EXPIRED: 12/14/09 – Dennis deLeon, 61, fought for people with HIV-AIDS who couldn’t fight for themselves. He put up a grand fight.
He’d seen HIV-positive friends, neighbors and co-workers relegated to crap jobs at work, passed over for promotions or out-and-out fired. He recognized this as discrimination and he wasn’t going to stand for it. Why would he? He himself was HIV positive since 1986.
deLeon was NYC’s Human Rights commissioner under Mayor David Dinkins and, for 15 years, the president of the Latino Commission on AIDS. His partner of 32 years, Bruce Kiernan, said he finally died of heart failure, although with a heart as big as his, that hardly seems possible.
In his years with the Latino Commission, which followed his service in the Dinkins administration, deLeon built a fledgling New York-based effort into the nation’s leading organization battling the HIV/ AIDS epidemic in the Hispanic community. The coordinator of National Latino Awareness Day, the group now does work in 40 states and Puerto Rico.
Born in Los Angeles in 1948, deLeon graduated from Occidental College and got a law degree from Stanford in 1974. He served as a top official in the city’s Corporation Counsel office under Mayor Ed Koch, before becoming Dinkins’ deputy Manhattan borough president in 1988. After Dinkins became mayor in January 1990, deLeon became his human rights commissioner and the highest ranking out LGBT city official to date.
In 1993, deLeon, while serving as human rights commissioner, came out as HIV-positive in an op ed in the Times. Public disclosure of HIV status at that time was still relatively rare and up to that point, only Kiernan, deLeon’s mother, and the mayor were aware of his status. He wrote that he chose to go public only after years of years of indecision.
“When I contemplated disclosure,” he wrote, “I felt that my hope to continue contributing to society as a lawyer and human rights activist was threatened. Would I be evaluated on my merits if I sought to be a judge, a law professor, a law firm member, or a governmental appointee?”

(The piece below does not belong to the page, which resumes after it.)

ML estimates for possibly hypothetical materials:

CuInAlSbS3 (Pmc2_1, orthorhombic) was studied in ML-r2SCAN and PBEsol+U, where its total infrared intensity equals 2642 km/mol.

During his tenure at the Latino Commission on AIDS, deLeon served as the Manhattan delegate to the Civilian Complaint Review Board, which has investigatory oversight of allegations of police misconduct brought by the public, and served on the boards of Gay Men’s Health Crisis, the New York City HIV/ AIDS Planning Council, which oversees disbursement of federal treatment dollars, and the Federal AIDS Policy Partnership, a nationwide coalition of service providers.
Earlier this year, deLeon stepped down as the Latino Commission’s president.
His successor, Guillermo Chacon, in a written statement after deLeon’s death, said, “It will be a challenge to pick up the mantle Dennis has left for us at the Commission. Dennis was a friend, a mentor, and an example of what a national leader should be. He is a testament to the human spirit and the power of perseverance. His work and his dedication to our community will not be forgotten.”